Public debate fixates on the front end — the wafer fab and its process node. Nodes are legible: a number, a ranking, a sense of catching up or falling behind. But the node tells you very little about industrial impact. A leading-edge fab and a mature-node line draw on overlapping ecosystems of water, power, gases, substrates, logistics and skilled labour. The economic transformation a cluster produces is largely a function of that surrounding system, not the nanometre figure on the press release.

India’s flagship programme — the India Semiconductor Mission, backed by a fiscal envelope first announced at roughly ₹76,000 crore and subsequently broadened — was designed precisely to underwrite this surrounding system, offering support across fabrication, display, compound semiconductors, packaging and design. The policy architecture implicitly concedes the point this report makes explicit: the chip is the smallest part of the problem.

02 — The buildWhat India is actually building

Strip away the framing and the early portfolio is clear. The announced projects cluster around two categories: mature-node and specialty fabrication, and back-end assembly, test and packaging. Tata Electronics’ fab in Dholera, in partnership with Taiwan’s Powerchip (PSMC), targets mature and specialty nodes rather than the bleeding edge. The larger number of projects, however, sit in the back end: Micron’s assembly and test facility in Sanand, Tata’s packaging plant in Assam, and OSAT investments from players such as CG Power and Kaynes.

This is not a shortcoming; it is the textbook entry strategy. Mature nodes and packaging are where most of the world’s chips by volume are actually made, where capital intensity is lower, where ramps are faster, and where a new manufacturing economy can build the operational muscle a future leading-edge ambition would require. The realistic near-term story is therefore an industrialisation story, not a frontier-technology story.

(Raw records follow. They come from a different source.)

DFT results

interstitial O in amorphous In-Ga-Zn-O with an In:Ga:Zn atomic ratio of 5:1:6, at a site where it rests at charge 0 as a peroxide ion, with O bonded to In at 2.17 Å, Zn at 2.21 Å, In at 2.55 Å, and O bonded to In at 2.13 Å, In at 2.38 Å, In at 2.41 Å | HSE06 hybrid DFT (remark: a learned potential made the glass; not checked against measurements, and a related check on crystals missed; a single hole may be bound too weakly; one site in one model) | effective correlation energy U -0.80 eV
substitutional N at the O site in a-InGaZnO with In:Ga:Zn = 4:2:3, O site, d(In–O) = 2.07, 2.10, 2.17 Å in the defect-free cell | HISS (remark: a learned potential made the glass; not checked against measurements, and a related check on crystals missed; a single hole may be bound too weakly; one site in one model) | effective correlation energy U 0.53 eV
low-density amorphous InGaZnO4 (4.75 g/cm³) with one O atom replaced by N, first shell of the O site before the defect is introduced: Ga at 1.83 Å, In at 2.10 and 2.21 Å | r2SCAN meta-GGA (remark: a learned potential made the glass; not checked against measurements, and a related check on crystals missed; a single hole may be bound too weakly; one site in one model) | effective correlation energy U 1.16 eV
an O vacancy near the interface of SiO2 on 4H-SiC(1-100), 4.6 Å into the amorphous SiO2 from interface 2, at a site bonded to 2 Si | HSE06 hybrid DFT (remark: one site in one model; this method missed its lab check) | effective correlation energy U (charge 0) 1.29 eV | effective correlation energy U (charge -1) 0.42 eV
O2 molecule at an interstitial site in amorphous InGaZnO with an In:Ga:Zn ratio of 1:2:1, void-adjacent site where it sits as triplet O2 in charge state 0, neither O bonded to a metal | r2SCAN meta-GGA (remark: a learned potential made the glass; not checked against measurements, and a related check on crystals missed; one site in one model; includes a lasting rearrangement of the glass) | effective correlation energy U -0.33 eV
H interstitial near the o-Hf0.5Zr0.5O2(100)/a-SiO2 interface, host a-SiO2, depth from interface 2: 2.7 Å, bonded neighbors: 1 O at q = +1, 1 Si and 1 Zr at q = -1 | TASK (remark: one site in one model; its depth differs with its charge; the same calculation in HSE06 missed its lab check) | effective correlation energy U (charge 0) -3.83 eV
an interstitial O2 molecule in amorphous Ga-Zn oxide (Ga:Zn = 1:5), at a site beside a void where it rests at charge 0 as a triplet O2 molecule, with O bonded to Zn at 2.40 Å, and O bonded to no metal | r2SCAN meta-GGA (remark: a learned potential made the glass; not checked against measurements, and a related check on crystals missed; one site in one model) | effective correlation energy U 0.31 eV
V_N near the a-Al2O3/a-Si3N4 interface, distance to interface 2 = 0.2 Å, in a-Si3N4, nearest neighbors 2 × Al, 2 × Si | HSE06 hybrid DFT (remark: one site in one model; this method missed its lab check) | effective correlation energy U (charge 0) 0.57 eV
Computed values

## Sr2MnPdSi (Cmcm)
DFT-PBE results
atomic volume: 25.0 Å^3/atom

## Pd6SnSb (Fm-3m)
DFT-r2SCAN results
atomic volume: 16.1 Å^3/atom

## barium ditelluride (I4/mcm)
r2SCAN+rVV10 results
atomic volume: 38.6 Å^3/atom

## AlBr₂Cl (P2₁/c)
r2SCAN+D4 results
atomic volume: 32.0 Å^3/atom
Computed values

r²SCAN+rVV10 run on Rb2NaGdCl6 (space group I4/m) (remark: the crystal is unstable) finished: energy of hydrolysis to HCl = 0.18 eV per H₂O
DFT (r2SCAN) run on Rb2LiGdCl6 (space group Fm-3m), anion: Cl, start: crystal (remark: the crystal is unstable) finished: energy of hydrolysis to HCl = 0.03 eV per H₂O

Computed values

* amorphous Ga-Zn mixed oxide with a molar Ga-to-Zn ratio of 1:5, O atom (neighbours Ga at 1.85 Å (which has 3 O), Zn at 1.97 Å (4 O), Zn at 2.03 Å (4 O), Zn at 2.04 Å (4 O); 2.83 Å from the defect) at an O vacancy (charge +1; the missing O was bonded to 1 Ga and 2 Zn; nearest metals Ga at 1.7 Å, Zn at 1.9 Å, Zn at 2.0 Å, Ga at 3.1 Å and Zn at 3.2 Å): r²SCAN (remark: not checked against measurements; a learned potential made the glass; this form is never the stable one in HSE06) isotropic ¹⁷O hyperfine coupling -39.2 MHz, principal ¹⁷O hyperfine value (smallest in size) -29.3 MHz, principal ¹⁷O hyperfine value (middle in size) -29.5 MHz, principal ¹⁷O hyperfine value (largest in size) -58.8 MHz
* non-crystalline InGaZnO₄, O atom (neighbours Zn at 2.03 Å (which has 5 O), Zn at 2.09 Å (4 O), In at 2.15 Å (5 O), In at 2.27 Å (5 O); 2.82 Å from the defect) at an O vacancy (charge +1; the missing O was bonded to 3 In and 1 Ga; nearest metals In at 2.1 Å, In at 2.3 Å, Ga at 2.3 Å, In at 2.5 Å and Ga at 3.4 Å): r²SCAN (remark: not checked against measurements; a learned potential made the glass; it may ionize in a larger cell; this form is never the stable one in HSE06) isotropic ¹⁷O hyperfine coupling -53.6 MHz, principal ¹⁷O hyperfine value (smallest in size) -46.9 MHz, principal ¹⁷O hyperfine value (middle in size) -47.2 MHz, principal ¹⁷O hyperfine value (largest in size) -66.7 MHz
* amorphous Ga-Zn oxide (Ga:Zn = 5:1), O atom (neighbours Ga at 1.86 Å (which has 5 O), Ga at 1.89 Å (3 O), Zn at 1.90 Å (4 O); 3.34 Å from the defect) at an O vacancy holding one H (charge 0; as H on metal; the missing O was bonded to 3 Ga; nearest metals Ga at 1.7 Å, Ga at 2.2 Å, Ga at 2.4 Å, Ga at 3.1 Å and Zn at 3.5 Å): r²SCAN (remark: not checked against measurements; a learned potential made the glass; this form is never the stable one in HSE06) isotropic ¹⁷O hyperfine coupling -73.0 MHz, principal ¹⁷O hyperfine value (smallest in size) -58.0 MHz, principal ¹⁷O hyperfine value (middle in size) -58.0 MHz, principal ¹⁷O hyperfine value (largest in size) -103 MHz
* a-InGaZnO (In:Ga:Zn = 5:1:3), O atom (neighbours Zn at 1.95 Å (which has 4 O), Zn at 2.08 Å (5 O), In at 2.20 Å (5 O), In at 2.22 Å (6 O); 2.41 Å from the defect) at interstitial H (charge 0; as H on metal; nearest metals Zn at 1.8 Å, In at 2.0 Å, In at 2.7 Å, Zn at 2.9 Å and Zn at 3.6 Å): HSE06 on r2SCAN geometries (remark: a learned potential made the glass; the structure isn't a minimum in HSE06; this form is never the stable one in HSE06) isotropic ¹⁷O hyperfine coupling -41.0 MHz, principal ¹⁷O hyperfine value (smallest in size) -10.0 MHz, principal ¹⁷O hyperfine value (middle in size) -10.0 MHz, principal ¹⁷O hyperfine value (largest in size) -102 MHz
* amorphous In-Ga mixed oxide with a molar In-to-Ga ratio of 3:1, O atom (neighbours In at 2.13 Å (which has 6 O), In at 2.17 Å (5 O), In at 2.19 Å (5 O), In at 2.27 Å (6 O); 3.29 Å from the defect) at an O vacancy holding one H (charge 0; as H on metal; the missing O was bonded to 4 In; nearest metals In at 1.9 Å, In at 2.0 Å, In at 2.4 Å, In at 3.8 Å and In at 3.8 Å): r²SCAN (remark: not checked against measurements; a learned potential made the glass; it may ionize in a larger cell; this form is never the stable one in HSE06) isotropic ¹⁷O hyperfine coupling -48.3 MHz, principal ¹⁷O hyperfine value (smallest in size) -41.6 MHz, principal ¹⁷O hyperfine value (middle in size) -41.8 MHz, principal ¹⁷O hyperfine value (largest in size) -61.5 MHz
* amorphous In-Ga mixed oxide with a molar In-to-Ga ratio of 1:2, O atom (neighbours Ga at 1.79 Å (which has 3 O), In at 2.12 Å (5 O), In at 2.22 Å (7 O); 2.72 Å from the defect) at an O vacancy (charge +1; the missing O was bonded to 2 Ga; nearest metals Ga at 1.7 Å, Ga at 1.9 Å, Ga at 2.6 Å, In at 3.3 Å and In at 3.6 Å): LAK on r2SCAN geometries (remark: not checked against measurements; a learned potential made the glass; this form is never the stable one in HSE06) isotropic ¹⁷O hyperfine coupling -49.1 MHz, principal ¹⁷O hyperfine value (smallest in size) -34.5 MHz, principal ¹⁷O hyperfine value (middle in size) -34.7 MHz, principal ¹⁷O hyperfine value (largest in size) -78.1 MHz
* a-InGaZnO (In:Ga:Zn = 1:2:1), O atom (neighbours Ga at 1.87 Å (which has 4 O), Ga at 2.03 Å (6 O), Zn at 2.11 Å (4 O), In at 2.28 Å (4 O); 4.24 Å from the defect) at an O vacancy holding one H (charge 0; as H on metal; the missing O was bonded to 1 In and 2 Ga; nearest metals Ga at 1.9 Å, In at 2.6 Å, Ga at 2.7 Å, In at 3.0 Å and In at 3.6 Å): LAK on r2SCAN geometries (remark: not checked against measurements; a learned potential made the glass; this form is never the stable one in HSE06) isotropic ¹⁷O hyperfine coupling -62.1 MHz, principal ¹⁷O hyperfine value (smallest in size) -49.7 MHz, principal ¹⁷O hyperfine value (middle in size) -50.0 MHz, principal ¹⁷O hyperfine value (largest in size) -86.5 MHz
* a-InGaZnO (In:Ga:Zn = 10:1:1), O atom (neighbours Ga at 1.83 Å (which has 3 O), In at 2.16 Å (5 O), In at 2.29 Å (5 O); 2.95 Å from the defect) at an O vacancy (charge +1; the missing O was bonded to 3 In and 1 Ga; nearest metals Ga at 1.9 Å, In at 2.3 Å, In at 2.5 Å, In at 2.8 Å and In at 3.5 Å): r²SCAN (remark: not checked against measurements; a learned potential made the glass; this form is never the stable one in HSE06) isotropic ¹⁷O hyperfine coupling -40.3 MHz, principal ¹⁷O hyperfine value (smallest in size) -28.0 MHz, principal ¹⁷O hyperfine value (middle in size) -28.1 MHz, principal ¹⁷O hyperfine value (largest in size) -64.9 MHz
* a-InGaZnO (In:Ga:Zn = 1:3:2), O atom (neighbours Ga at 1.89 Å (which has 4 O), Ga at 1.95 Å (3 O), In at 2.24 Å (6 O), In at 2.32 Å (6 O); 3.28 Å from the defect) at an O vacancy holding one H (charge 0; as H on metal; the missing O was bonded to 2 Ga and 1 Zn; nearest metals Ga at 1.7 Å, Zn at 1.9 Å, Ga at 1.9 Å, Ga at 2.9 Å and Zn at 3.5 Å): r²SCAN (remark: not checked against measurements; a learned potential made the glass; this form is never the stable one in HSE06) isotropic ¹⁷O hyperfine coupling -71.6 MHz, principal ¹⁷O hyperfine value (smallest in size) -59.9 MHz, principal ¹⁷O hyperfine value (middle in size) -60.1 MHz, principal ¹⁷O hyperfine value (largest in size) -94.9 MHz
* amorphous In-Zn mixed oxide with a molar In-to-Zn ratio of 1:1, O atom (neighbours Zn at 1.97 Å (which has 3 O), Zn at 2.03 Å (4 O), In at 2.13 Å (5 O), In at 2.22 Å (6 O); 2.93 Å from the defect) at an O vacancy (charge +1; the missing O was bonded to 1 In and 2 Zn; nearest metals Zn at 1.7 Å, Zn at 1.9 Å, In at 2.1 Å, Zn at 3.4 Å and Zn at 3.5 Å): r²SCAN (remark: not checked against measurements; a learned potential made the glass; this form is never the stable one in HSE06) isotropic ¹⁷O hyperfine coupling -25.1 MHz, principal ¹⁷O hyperfine value (smallest in size) -17.0 MHz, principal ¹⁷O hyperfine value (middle in size) -17.2 MHz, principal ¹⁷O hyperfine value (largest in size) -41.1 MHz
* amorphous In-Zn mixed oxide with a molar In-to-Zn ratio of 1:3, O atom (neighbours Zn at 2.00 Å (which has 5 O), Zn at 2.03 Å (4 O), Zn at 2.03 Å (5 O), In at 2.11 Å (5 O); 2.57 Å from the defect) at interstitial H (charge 0; as H on metal; nearest metals Zn at 1.7 Å, Zn at 2.1 Å, Zn at 2.5 Å, Zn at 2.8 Å and Zn at 3.1 Å): LAK on r2SCAN geometries (remark: a learned potential made the glass; the structure isn't a minimum in HSE06; this form is never the stable one in HSE06) isotropic ¹⁷O hyperfine coupling -31.4 MHz, principal ¹⁷O hyperfine value (smallest in size) -14.3 MHz, principal ¹⁷O hyperfine value (middle in size) -14.4 MHz, principal ¹⁷O hyperfine value (largest in size) -65.4 MHz
* amorphous In-Ga-Zn oxide (In:Ga:Zn = 1:4:1), O atom (neighbours Ga at 1.84 Å (which has 5 O), Ga at 2.09 Å (4 O), Ga at 2.21 Å (6 O), In at 2.27 Å (5 O); 2.27 Å from the defect) at an O vacancy (charge +1; the missing O was bonded to 3 Ga; nearest metals Ga at 1.8 Å, Ga at 2.0 Å, Ga at 2.2 Å, Ga at 3.1 Å and Zn at 3.1 Å): HSE06 on r2SCAN geometries (remark: not checked against measurements; a learned potential made the glass; it may ionize in a larger cell; this form is never the stable one in HSE06) isotropic ¹⁷O hyperfine coupling -101 MHz, principal ¹⁷O hyperfine value (smallest in size) -88.0 MHz, principal ¹⁷O hyperfine value (middle in size) -88.0 MHz, principal ¹⁷O hyperfine value (largest in size) -125 MHz
* amorphous Ga-Zn oxide (Ga:Zn = 1:2), O atom (neighbours Ga at 1.85 Å (which has 4 O), Zn at 1.89 Å (4 O), Zn at 1.93 Å (3 O); 3.22 Å from the defect) at an O vacancy holding one H (charge 0; as H on metal; the missing O was bonded to 1 Ga and 3 Zn; nearest metals Ga at 1.8 Å, Zn at 2.1 Å, Zn at 2.2 Å, Zn at 3.0 Å and Ga at 3.3 Å): r²SCAN (remark: not checked against measurements; a learned potential made the glass; this form is never the stable one in HSE06) isotropic ¹⁷O hyperfine coupling -57.7 MHz, principal ¹⁷O hyperfine value (smallest in size) -48.1 MHz, principal ¹⁷O hyperfine value (middle in size) -48.2 MHz, principal ¹⁷O hyperfine value (largest in size) -76.9 MHz
* amorphous In-Ga oxide (In:Ga = 1:1), O atom (neighbours Ga at 1.86 Å (which has 4 O), Ga at 1.93 Å (4 O), In at 2.15 Å (5 O); 2.95 Å from the defect) at an O vacancy holding one H (charge 0; as H on metal; the missing O was bonded to 1 In and 2 Ga; nearest metals In at 1.6 Å, Ga at 2.0 Å, Ga at 2.7 Å, Ga at 3.5 Å and In at 3.7 Å): r²SCAN (remark: not checked against measurements; a learned potential made the glass; this form is never the stable one in HSE06) isotropic ¹⁷O hyperfine coupling -44.7 MHz, principal ¹⁷O hyperfine value (smallest in size) -33.3 MHz, principal ¹⁷O hyperfine value (middle in size) -33.7 MHz, principal ¹⁷O hyperfine value (largest in size) -67.1 MHz
* amorphous In-Zn mixed oxide with a molar In-to-Zn ratio of 5:1, O atom (neighbours Zn at 1.93 Å (which has 4 O), In at 2.08 Å (5 O), In at 2.30 Å (6 O); 2.66 Å from the defect) at an O vacancy (charge +1; the missing O was bonded to 3 In; nearest metals In at 2.0 Å, In at 2.0 Å, In at 2.3 Å, Zn at 3.4 Å and Zn at 3.5 Å): HSE06 on r2SCAN geometries (remark: not checked against measurements; a learned potential made the glass; it may ionize in a larger cell; this form is never the stable one in HSE06) isotropic ¹⁷O hyperfine coupling -53.6 MHz, principal ¹⁷O hyperfine value (smallest in size) -42.1 MHz, principal ¹⁷O hyperfine value (middle in size) -43.2 MHz, principal ¹⁷O hyperfine value (largest in size) -75.5 MHz
* a-InGaZnO (In:Ga:Zn = 1:1:4), O atom (neighbours Ga at 1.85 Å (which has 4 O), Zn at 1.93 Å (3 O), Zn at 2.23 Å (4 O), In at 2.37 Å (5 O); 3.3 Å from the defect) at an O vacancy (charge +1; the missing O was bonded to 4 Zn; nearest metals Zn at 1.9 Å, Zn at 1.9 Å, Zn at 2.7 Å, Zn at 2.7 Å and Zn at 3.4 Å): HSE06 on r2SCAN geometries (remark: not checked against measurements; a learned potential made the glass; it may ionize in a larger cell; this form is never the stable one in HSE06) isotropic ¹⁷O hyperfine coupling -34.0 MHz, principal ¹⁷O hyperfine value (smallest in size) -25.8 MHz, principal ¹⁷O hyperfine value (middle in size) -26.2 MHz, principal ¹⁷O hyperfine value (largest in size) -50.0 MHz
* amorphous In-Ga-Zn oxide (In:Ga:Zn = 3:1:2), O atom (neighbours Zn at 1.97 Å (which has 4 O), Zn at 2.02 Å (5 O), In at 2.13 Å (3 O), Ga at 2.13 Å (5 O); 3.03 Å from the defect) at an O vacancy (charge +1; the missing O was bonded to 1 In, 2 Ga and 1 Zn; nearest metals In at 1.8 Å, Ga at 2.1 Å, Zn at 2.1 Å, Ga at 2.2 Å and In at 3.8 Å): r²SCAN (remark: not checked against measurements; a learned potential made the glass; it may ionize in a larger cell; this form is never the stable one in HSE06) isotropic ¹⁷O hyperfine coupling -42.3 MHz, principal ¹⁷O hyperfine value (smallest in size) -32.5 MHz, principal ¹⁷O hyperfine value (middle in size) -32.9 MHz, principal ¹⁷O hyperfine value (largest in size) -61.5 MHz
* amorphous In-Ga-Zn oxide (In:Ga:Zn = 2:3:1), O atom (neighbours Zn at 1.87 Å (which has 3 O), In at 2.15 Å (5 O), In at 2.20 Å (6 O); 2.97 Å from the defect) at an O vacancy holding one H (charge 0; as H on metal; the missing O was bonded to 2 Ga and 1 Zn; nearest metals Zn at 2.1 Å, In at 2.1 Å, In at 2.5 Å, Ga at 3.2 Å and Ga at 3.6 Å): r²SCAN (remark: not checked against measurements; a learned potential made the glass; this form is never the stable one in HSE06) isotropic ¹⁷O hyperfine coupling -88.0 MHz, principal ¹⁷O hyperfine value (smallest in size) -70.0 MHz, principal ¹⁷O hyperfine value (middle in size) -71.0 MHz, principal ¹⁷O hyperfine value (largest in size) -124 MHz
* amorphous In-Ga mixed oxide with a molar In-to-Ga ratio of 1:5, O atom (neighbours Ga at 1.84 Å (which has 3 O), Ga at 1.89 Å (4 O), Ga at 1.99 Å (5 O); 2.83 Å from the defect) at an O vacancy (charge +1; the missing O was bonded to 3 Ga; nearest metals Ga at 1.8 Å, Ga at 1.8 Å, Ga at 2.0 Å, Ga at 3.3 Å and Ga at 3.5 Å): LAK on r2SCAN geometries (remark: not checked against measurements; a learned potential made the glass; this form is never the stable one in HSE06) isotropic ¹⁷O hyperfine coupling -57.7 MHz, principal ¹⁷O hyperfine value (smallest in size) -47.8 MHz, principal ¹⁷O hyperfine value (middle in size) -48.2 MHz, principal ¹⁷O hyperfine value (largest in size) -77.0 MHz
* a-InGaZnO (In:Ga:Zn = 1:3:6), O atom (neighbours Zn at 1.94 Å (which has 4 O), Zn at 1.97 Å (4 O), In at 2.04 Å (4 O); 2.31 Å from the defect) at interstitial H (charge 0; as H on metal; nearest metals Zn at 1.7 Å, In at 2.3 Å, Zn at 2.5 Å, Ga at 2.6 Å and Ga at 3.2 Å): LAK on r2SCAN geometries (remark: a learned potential made the glass; the structure isn't a minimum in HSE06; this form is never the stable one in HSE06) isotropic ¹⁷O hyperfine coupling -58.0 MHz, principal ¹⁷O hyperfine value (smallest in size) -17.0 MHz, principal ¹⁷O hyperfine value (middle in size) -18.0 MHz, principal ¹⁷O hyperfine value (largest in size) -140 MHz
* amorphous In-Ga-Zn oxide (In:Ga:Zn = 3:2:1), O atom (neighbours In at 2.07 Å (which has 4 O), In at 2.11 Å (4 O), In at 2.29 Å (6 O); 3.65 Å from the defect) at an O vacancy (charge +1; the missing O was bonded to 1 In, 2 Ga and 1 Zn; nearest metals In at 2.0 Å, Ga at 2.0 Å, Zn at 2.5 Å, Ga at 2.5 Å and Ga at 3.5 Å): r²SCAN (remark: not checked against measurements; a learned potential made the glass; this form is never the stable one in HSE06) isotropic ¹⁷O hyperfine coupling -27.3 MHz, principal ¹⁷O hyperfine value (smallest in size) -12.3 MHz, principal ¹⁷O hyperfine value (middle in size) -12.6 MHz, principal ¹⁷O hyperfine value (largest in size) -57.0 MHz
* a-InGaZnO (In:Ga:Zn = 2:1:3), O atom (neighbours Zn at 2.02 Å (which has 4 O), In at 2.11 Å (4 O), In at 2.24 Å (6 O), In at 2.30 Å (6 O); 5.44 Å from the defect) at an O vacancy (charge +1; the missing O was bonded to 2 In, 1 Ga and 1 Zn; nearest metals In at 2.4 Å, In at 2.4 Å, Zn at 2.5 Å, Ga at 2.7 Å and Ga at 3.2 Å): LAK on r2SCAN geometries (remark: not checked against measurements; a learned potential made the glass; it may ionize in a larger cell; this form is never the stable one in HSE06) isotropic ¹⁷O hyperfine coupling -59.8 MHz, principal ¹⁷O hyperfine value (smallest in size) -48.0 MHz, principal ¹⁷O hyperfine value (middle in size) -48.2 MHz, principal ¹⁷O hyperfine value (largest in size) -83.1 MHz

03 — StructureThe dependency stack

Treat the cluster as a graph (Fig. 1). At the centre sits the fab or packaging line. Radiating outward are the dependencies that determine whether it can run at competitive yield and cost: ultrapure water and firm power on the utility side; substrates, photoresists, specialty gases and chemicals on the materials side; bonded logistics and customs throughput; capital; policy stability; and the deepest constraint of all, process talent.

The instructive feature of the graph is that the high-value, high-risk edges point outward and abroad. The tools come from a handful of global equipment makers. The materials come from established suppliers concentrated in East Asia. In the early years, the cluster is a node that imports most of its critical inputs and exports a manufacturing service. Localisation of those edges — not the existence of the node — is the real measure of ecosystem maturity.